To subdue the enemy without fighting is the supreme excellence. - Sun Tzu

Thursday, March 31, 2005

Peak Oil and the End of the World

Basically, we're doomed. Global oil production is peaking, and the coming increase in energy cost will force a ~80% shrink in civilization as we know it.

More here.

The main misunderstanding that "the market will save us" crowd has is that they expect someone to invent something which will replace oil. At present, there is not enough impetus to seriously research alternatives. Gas might be $100/barrel before there is, and $150 per by the time it's viable. But by then, how will we manufacture and distribute the solution? It takes energy to move energy, and things are not as simple as supply-and-demand when the literal fuel of the economy is what needs to be replaced!

Think of it this way: The cost of researching most new technologies is linear (all other things being equal), because it doesn't take, for example, TV's in order to research better TV's. Given a pile of TV parts and no TV's, TV's could be made. But oil doesn't work that way, because oil is an energy source and it takes energy to make everything else. It takes energy to make TV's, and it takes energy to research replacements for energy sources.

Oil is not just a commodity; it's energy. Since it takes energy to do anything, this makes theoretical ROEI (Return On Energy Investment) very important. Non-standard oil sources, such as the Canadian Oil Sands, have a surprisingly low ROEI. What this basically means is that, if conventional oil disappears tomorrow (and that day will come at some point- maybe tomorrow, maybe 100 years from now), there is currently no replacement.

In summation, there will not be impetus to find a replacement until a replacement becomes theoretically more profitable than oil, but by that point it will be too expensive to research a replacement! Hail Eris!

Tuesday, March 22, 2005

A Whistleblower Without a Face is Worthless

from this story by MSNBC which explained how the EPA blatantly ignored a study by Harvard which directly contradicted its politically motivated denial that tighter Mercury regulations would be beneficial.

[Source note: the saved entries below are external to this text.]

| Crystal | Symmetry | Case | Functional | Remark | Result | lab value |
|---|---|---|---|---|---|---|
| triclinic AlTaO₄ | P1, no. 1 | using the GaTaO₄ cell parameters | HSE06 | - | calculated smallest direct gap 4.627 eV | - |
| triclinic C₁₄H₁₂N₂S₄ | P1̄, no. 2 | at 2 GPa | HSE06+D3(BJ) | - | calculated smallest direct gap 1.659 eV | - |
| trigonal W₃S₂Se₂Te₂ | P3m1, no. 156 | (0001) in-plane biaxial strain of -2% | rev-vdW-DF2 | doubtful: the gap is so narrow that the bands may be crossed or inverted | calculated smallest direct gap 0.468 eV | - |
| orthorhombic K₂TlPO₄ | Imm2, no. 44 | - | HSE06 | - | calculated smallest direct gap 5.059 eV; harmonic mean of the directional hole effective masses 1.181 m0 | - |
| monoclinic K₂H₂Te | C2/c, no. 15 | - | evGW0@r2SCAN | - | calculated smallest direct gap 5.482 eV | - |
| MgZn6S6Se | R3m | - | EV93 | - | calculated smallest direct gap 2.336 eV | - |
| monoclinic Cd₃Sn₂SeTe₄ | Cm, no. 8 | using the Pb₃Sn₂SeTe₄ cell parameters | r2SCAN | - | calculated smallest direct gap 0.754 eV | - |
| monoclinic Mg₂Cd₅STe₆ | Cm, no. 8 | under uniaxial strain of +1% in the [010] direction | r2SCAN | - | calculated smallest direct gap 1.421 eV | - |
| tetragonal Rb₂SnBr₂I₂ | I4/mmm, no. 139 | - | HSE06 | - | calculated smallest direct gap 1.622 eV; harmonic mean of the directional hole effective masses 0.179 m0; VRH shear modulus G 5.74 GPa; Young's modulus E in the Hill approximation 15.07 GPa; c11 34.11 GPa; c12 4.94 GPa | - |
| orthorhombic TiS₃ | Cmcm, no. 63 | - | B1WC | - | calculated smallest direct gap 1.069 eV | TiS3 (P21/m): band gap 1.0 eV |
| orthorhombic Ga₂AlN₂P | Imm2, no. 44 | - | HSE06 | - | calculated smallest direct gap 1.080 eV | - |
| monoclinic LuS₂ | P2₁/c, no. 14 | - | HSE06 | - | calculated smallest direct gap 2.094 eV | - |
| tetragonal Ba₂PH | P4/nmm, no. 129 | using the Ba₂AsH cell parameters | HSE06 | - | calculated smallest direct gap 1.415 eV; c11 21.48 GPa; c12 52.14 GPa; c13 12.25 GPa; c33 78.95 GPa; c44 9.60 GPa | - |
| Ag3InAl2Se6 | I-4 | - | HSE06 | - | calculated smallest direct gap 1.812 eV | - |
| trigonal Fr₂HfCl₆ | P3̄m1, no. 164 | - | r2SCAN0 | - | calculated smallest direct gap 6.698 eV | - |
| orthorhombic ordered Rb₀.₅Na₂.₅As | Immm, no. 71 | (010) in-plane biaxial strain of +1% | HSE06 | - | calculated smallest direct gap 0.362 eV; elastic strain energy 0.781 meV per atom; average of the two in-plane principal stresses (tension taken as positive) 0.344 GPa | - |
| monoclinic C₁₆H₁₁BrO | P2₁/c, no. 14 | at 0.5 GPa | DD-PBE0+SOC | - | calculated smallest direct gap 3.651 eV | - |
| Au2SiSe3 | Cmc21 | - | PBEsol | - | calculated smallest direct gap 1.156 eV | - |
| tetragonal SnSe | I4/m, no. 87 | (001) in-plane biaxial strain of +0.8% | r2SCAN | - | calculated smallest direct gap 1.560 eV | unstrained SnSe (orthorhombic (GeS-type, Pnma)): smallest direct gap 1.07 eV (single crystal, 20 K, photoreflectance) |
| tetragonal Nb₂Co₂SiGe | P4̄m2, no. 115 | under uniaxial strain of +1.2% in the [001] direction | r2SCAN | - | calculated smallest direct gap 1.540 eV | - |
| trigonal ScPbIO₆ | P312, no. 149 | - | B3LYP | - | calculated smallest direct gap 3.640 eV | - |
| orthorhombic CaZrO3 | Pnma | at 8 GPa | DD-r2SCANH | - | calculated smallest direct gap 6.592 eV | - |
| tetragonal Ga₂Te₅ | I4/m, no. 87 | uniaxial ε_[100] = +3%, ε_⊥ = 0 | HSE06 | - | calculated smallest direct gap 1.758 eV | Ga2Te5 (I4/m): smallest direct gap 1.36 eV (film, optical absorption corrected for scattering) |
| monoclinic YLuSi₂O₇ | C2, no. 5 | using the YLuGe₂O₇ cell parameters | HSE06 | - | calculated smallest direct gap 6.302 eV | - |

But the EPA staff member involved with developing the rule said the reference deleted from rule-making documents would have told the public about the Harvard results. "The idea was to say Harvard School of Public Health had quantified these [cardiac] benefits and the amount of these benefits was -- " a blank that was to be filled in with a figure in the billions once the final report became available, said the staff member, who spoke on the condition of anonymity for fear of retaliation.


On the slim chance this gets back to you, Nameless EPA Staff Member: Say who you are next time. Show some confidence. If the corruption continues, resign and take your message to the media. Start a movement. Open eyes. Get things done.

As an honest employee of the EPA, logically you must honestly care about the environment. Therefore, shine the light on the cockroaches, even if it's your end. We're all soldiers, but you're on the front lines.